In the present case, the primary focus of the petition is the annulment of the Board's resolution denying petitioner's preliminary subdivision approval. Even assuming that the Court had granted the relief requested in petitioner's first cause of action, the nullification of the resolution would not have triggered a statutory duty on the part of the Board to reimburse petitioners for the sums expended for the "cumulative impact studies" or the alleged devaluation in the petitioners' property occasioned by the execution of the agreement which granted a right-of-way to the adjacent property (see Gross v. Perales, 72 NY2d at 236; Matter of White v. Regan, 171 AD2d 197, 199, 575 N.Y.S.2d 375, appeal denied 79 NY2d 754, 581 N.Y.S.2d 281, 589 N.E..2d 1263; La Duke v. Lyons, 250 AD2d 969, 971, 673 N.Y.S.2d [*4]240[compensatory damages for torts are recoverable without respect to the rationality of an administrative determination and are therefore not available in an Article 78 proceeding as incidental damages]).

Consequently, the allegations asserted in the petition fail to demonstrate the existence of a bona fide justiciable controversy and the respondent's motion to dismiss the second cause of action pursuant to CPLR §§3211(a)(7) and 7804(f) is granted (see Zaidins v. Hashmall, 288 AD2d at 317).

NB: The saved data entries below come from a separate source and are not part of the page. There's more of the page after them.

Formula	Symmetry	System	measured	Theory	Remark	Result
Ti₂Mo₂CN₃	No. 160	-	-	PET-OMAD-S (machine-learned potential)	-	volume 10 Å³ per atom
CuInSn	I4mm	-	-	LDA	doubtful	mean Fermi velocity 10.01 10⁵ m/s
NaGd3GeS7	P63	-	-	PBE+U	-	formation energy -1.8 eV per atom
CaFCl	P4/nmm	on the lattice of SrFCl	-	r2SCAN+D3(BJ)	-	static dielectric constant 24
HfZrO4	Pmmn	+1.5% biaxial strain in the (001) plane	-	r2SCAN	-	mean electron effective mass 0.95 electron masses
PbO	-	two-dimensional structure, ε_biax = -2% in plane	-	SevenNet-0 (machine-learned potential)	-	energy relative to the unstrained cell 6.055 meV/atom; mean in-plane stress, positive in tension -1.240 N/m
Cs₂SeBr₆	No. 225	uniaxially strained by -2.4% along [111]	-	PBE+D3	-	energy relative to the unstrained cell 1.485 meV/atom; uniaxial stress, positive in tension -0.546 GPa
B₄NP₂As	No. 38	-	-	GFN1-xTB (tight binding)	doubtful: the cell is unstable against strain in DFT	bulk modulus 193 GPa
HfGeO₄	No. 65	-	HfGeO4 (I41/a): bulk modulus = 242 GPa (high-pressure angle-dispersive powder X-ray diffraction)	LDA	-	bulk modulus 245 GPa
rock-salt SrS	No. 225	-	band gap = 4.1 eV (298 K)	GW (G₀W₀@PBEsol)	-	calculated band gap 4.0 eV
Al₄GaAs₅	No. 160	-	-	PBEsol	-	lattice constant a 4.015 Å; lattice constant c 49.16 Å; density 4.008 g/cm³; mean distance to the nearest neighbour 2.458 Å; shortest distance from As to its first shell of neighbours 2.454 Å; longest distance from As to its first shell of neighbours 2.462 Å
ε-FeSi-type NiSi	-	under biaxial strain of +2.4% in the (001) plane	unstrained NiSi (Pnma): band gap = 0 eV (a metal, no gap)	PW91	-	calculated band gap 0.0 eV
HfW3Si3Ge	Pm	-	-	PET-OMat-S (machine-learned potential)	-	shear modulus (Hill average) 90.61 GPa; Young's modulus (Hill average) 235.6 GPa
Bi₄AsTe₄I	No. 12	under biaxial strain of +2% in the (100) plane	-	PBE+D3(BJ)	-	volume 33 Å³ per atom
CoRh	No. 166	-	-	PBEsol	-	volume 12 Å³ per atom
Sn₂Mn₃V₃	No. 6	-	-	PBEsol	-	net magnetic moment 0.5 μB per atom
Zn₃MgO₄	No. 8	under biaxial strain of +1.5% in the (001) plane	-	CHGNet 0.3.0+D3(BJ) (machine-learned potential)	-	volume 12 Å³ per atom
FeMgSrH₆	No. 216	-	-	PBE	-	formation energy -0.3 eV per atom
Mn₂ScInO₆	No. 164	under biaxial strain of -2.4% in the (0001) plane	-	LDA	-	density of states within about 0.2 eV of the Fermi level 0.142 states/eV per atom; spin polarisation near the Fermi level -11.76 %; largest spin moment on one atom 3.555 μB
InTe	No. 187	at p = 1.5 GPa	InTe (I4/mcm) at ambient pressure: band gap = 0.22 eV (polycrystal, optical absorption)	HSE06@PBE	-	calculated band gap 0.8 eV
In₂SeS	No. 187	-	-	PBE+D3(BJ)	-	calculated smallest direct gap 0.398 eV
Sc₂CdS₄	No. 82	in the unit cell of CdAl₂S₄	-	WC	-	mean electron effective mass 1.98 electron masses
CrTi₂Sr₄O₁₀	No. 139	-	-	PBE+U	-	lattice constant a 3.933 Å; lattice constant c 28.15 Å
Co₂Ti	No. 227	in the unit cell of ZrCo₂	-	EAM (force field)	-	lowest optical phonon at the zone centre (negative if imaginary) 60.87 cm⁻¹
Calculated properties

| crystal | method | remark | result |
|---|---|---|---|
| GaAs0.375Sb0.625/AlAs, pseudomorphic on AlAs0.875Sb0.125(001) | HSE06+SOC | - | electron barrier from the first layer into the second -0.106 eV; hole barrier from the first layer into the second 1.28 eV; calculated first layer's gap 0.727 eV; calculated second layer's gap 1.90 eV |
| CdSe/Zn0.3125Cd0.25Mg0.4375Se, pseudomorphic on InP(001) | HSE06+SOC | - | electron barrier from the first layer into the second 0.738 eV; hole barrier from the first layer into the second 0.437 eV; calculated first layer's gap 1.30 eV; calculated second layer's gap 2.48 eV |
| ZnSe/Cd0.1875Mg0.8125S, pseudomorphic on Cd0.1875Mg0.8125S(001) | HSE06+SOC | - | electron barrier from the first layer into the second 0.237 eV; hole barrier from the first layer into the second 1.39 eV; calculated first layer's gap 2.27 eV; calculated second layer's gap 3.90 eV |
| β-Al0.25Ga1.75O3/β-Al1.5Ga0.5O3, pseudomorphic on β-Al1.5Ga0.5O3(010) | a dielectric-dependent hybrid+SOC | - | electron barrier from the first layer into the second 1.34 eV; calculated first layer's gap 5.53 eV; calculated second layer's gap 7.06 eV |
| ZnS0.5Te0.5/In0.25Al0.75P, pseudomorphic on GaAs0.71P0.29(110) | HSE06+SOC | this method failed a lab check: barrier for electrons | electron barrier from the first layer into the second -0.390 eV |
| Ge/Si0.75Ge0.25, pseudomorphic on Si0.625Ge0.375(001) | HSE06+SOC | - | electron barrier from the first layer into the second -0.429 eV; hole barrier from the first layer into the second 0.727 eV; calculated first layer's gap 0.649 eV; calculated second layer's gap 0.946 eV |
| In0.875Ga0.125As0.4375P0.5625/In0.9375Ga0.0625P, pseudomorphic on InP(001) | HSE06+SOC | - | electron barrier from the first layer into the second 0.194 eV; hole barrier from the first layer into the second 0.232 eV; calculated first layer's gap 0.939 eV; calculated second layer's gap 1.36 eV |
| Si0.6875Ge0.3125/Si0.3125Ge0.6875, pseudomorphic on Si(110) | HSE06+SOC | - | electron barrier from the first layer into the second 0.0468 eV; hole barrier from the first layer into the second -0.402 eV; calculated first layer's gap 0.848 eV; calculated second layer's gap 0.492 eV |
| In0.3125Ga0.6875As/In0.25Al0.1875Ga0.5625As, pseudomorphic on In0.25Al0.75As(001) | HSE06+SOC | - | electron barrier from the first layer into the second 0.264 eV; hole barrier from the first layer into the second 0.108 eV; calculated first layer's gap 0.801 eV; calculated second layer's gap 1.17 eV |
| Zn0.9375Mg0.0625Se/Zn0.3125Cd0.4375Mg0.25S, pseudomorphic on GaAs(001) | HSE06+SOC | - | electron barrier from the first layer into the second -0.268 eV; hole barrier from the first layer into the second 0.809 eV; calculated first layer's gap 2.37 eV; calculated second layer's gap 2.91 eV |
| In0.625Ga0.375As/InAs, pseudomorphic on GaSb(110) | HSE06+SOC | - | electron barrier from the first layer into the second 0.0890 eV; hole barrier from the first layer into the second 0.105 eV; calculated first layer's gap 0.0594 eV; calculated second layer's gap 0.253 eV |
| In0.125Ga0.875As/Al0.375Ga0.625As on In0.125Ga0.875As(001) | HSE06+SOC | - | electron barrier from the first layer into the second 0.437 eV; hole barrier from the first layer into the second 0.201 eV; calculated first layer's gap 1.05 eV; calculated second layer's gap 1.69 eV |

optB86b-vdW run on hexagonal-diamond Ge (space group P63/mmc), -1.6% biaxial strain in the (10-10) plane (remark: doubtful: the k-mesh, or the interpolation on it, may be too coarse) finished: lowest optical phonon frequency at Γ (imaginary shown as negative) = 41.97 cm⁻¹
GGA-PBEsol run on zinc blende ZnS (space group F-43m), +2% biaxial strain in the (001) plane finished: volume per atom = 19.7 Å³/atom; vs experimental value: unstrained ZnS (F-43m): volume = 19.84 Å³/atom (diffraction)
HSEsol run on W2Se3Te (space group P21/m) finished: calculated bandgap energy = 1.13 eV
GGA-PBE run on CoNiRh4S8 (cobalt nickel rhodium sulfide) (space group F-43m, No. 216) finished: enthalpy of formation = -0.46 eV atom⁻¹
PBE+D3(BJ) run on gallium selenide (space group Fm-3m, No. 225) finished: electronic density of states near the Fermi level (within about 0.2 eV) = 0.405 states/eV per atom, Fermi-surface average of vF = 9.994 10⁵ m/s
GGA-PBE run on W4N3 (tungsten nitride) (space group I4/mmm, No. 139), at 4 gigapascals finished: electronic density of states near the Fermi level (within about 0.2 eV) = 0.687 states/eV per atom
GGA-PBE run on CoNi3B2 (space group Fmm2), +1.5% biaxial strain in the (001) plane finished: largest B–ligand distance in the first coordination shell = 2.164 angstrom, out-of-plane strain normal to (001) = -1.095 %
GGA-PBE run on tetragonal BaNi2As2 (space group I4/mmm, No. 139), at 6 gigapascals finished: volume per atom = 18.9 Å³/atom
GGA-PBE run on TiFeO3 (titanium iron oxide) (space group Cmcm, No. 63) (remark: doubtful: it includes the strain energy of another functional's geometry) finished: enthalpy of formation = -2.19 eV atom⁻¹; vs experimental value: TiFeO3 (ilmenite, R-3): formation enthalpy = -1233.3 kJ/mol (298 K)
PBE+D3(BJ) run on WMoS4 (tungsten molybdenum sulfide) (space group P-6m2, No. 187) finished: volume per atom = 17.4 Å³/atom
MACE-MPA-0 (machine-learned potential) run on B20 manganese monosilicide (space group P2_13, No. 198), uniaxial strain ε = -0.8% along [111] finished: volume per atom = 11.7 Å³/atom; vs experimental value: unstrained MnSi (P213): volume = 11.82 Å³/atom (diffraction)
GGA-PBE run on Mg2ZnO3 (magnesium zinc oxide) (space group P-3m1, No. 164), (0001)-plane biaxial strain: -1.2% finished: electron effective mass = 0.33 m₀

DFT results

Task: estimate the BLYP result for Sc3Mn2IrSn3 [Amm2] (remark: doubtful: it includes the strain energy of another functional's geometry).
Answer: enthalpy of formation -0.4 eV per atom

Task: estimate the GGA-PBEsol result for Mn2Fe2Co3Ni9 [Pmm2].
Answer: enthalpy of formation 0.0 eV per atom

Task: estimate the GGA-PBEsol result for Ca3MgGe8O20 [Pm, #6].
Answer: enthalpy of formation -2.2 eV per atom

Task: estimate the PBEsol+D3 result for AgZn2GaS2Se2 [Cm] (remark: doubtful: it includes the strain energy of another functional's geometry).
Answer: enthalpy of formation -0.6 eV per atom

Task: estimate the GGA-PBEsol result for In2Al3O8 [C2/m].
Answer: enthalpy of formation -2.4 eV per atom

Task: estimate the PET-OMat-S (machine-learned potential) result for Ba4Au3 [C2/m, #12].
Answer: enthalpy of formation -0.6 eV per atom

Task: estimate the GGA-PBEsol result for Nb4Ni3Pt [Fmm2].
Answer: enthalpy of formation -0.3 eV per atom

Task: estimate the LDA result for wolframite-type gallium orthotantalate (remark: doubtful: it includes the strain energy of another functional's geometry).
Answer: enthalpy of formation -2.8 eV per atom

This constitutes the decision, order and judgment of this Court.

Dated: White Plains, New York

February 3, 2005

HON. LESTER B. ADLER

Supreme Court Justice Footnotes

Footnote 1:Section 265-17(E) of the Town Subdivision Regulations require that "[i]ntersections shall be designed to provide maximum visibility and safety."

Footnote 2:The results of a traffic study conducted by the Town of Cortlandt's consultant revealed "that an average of 6,500 vehicles traveled this section of Locust Avenue on the surveyed weekdays, with a slightly higher volume on Saturday (6,925) and a slightly lower volume on Sunday (5,650)." (A copy of the consultants' June 3, 2003 report to the Board is contained in the certified record at Exhibit NN).

Footnote 3:While the Court and the Town's consulting firm share the same surname, no familial relationship exists between the two parties.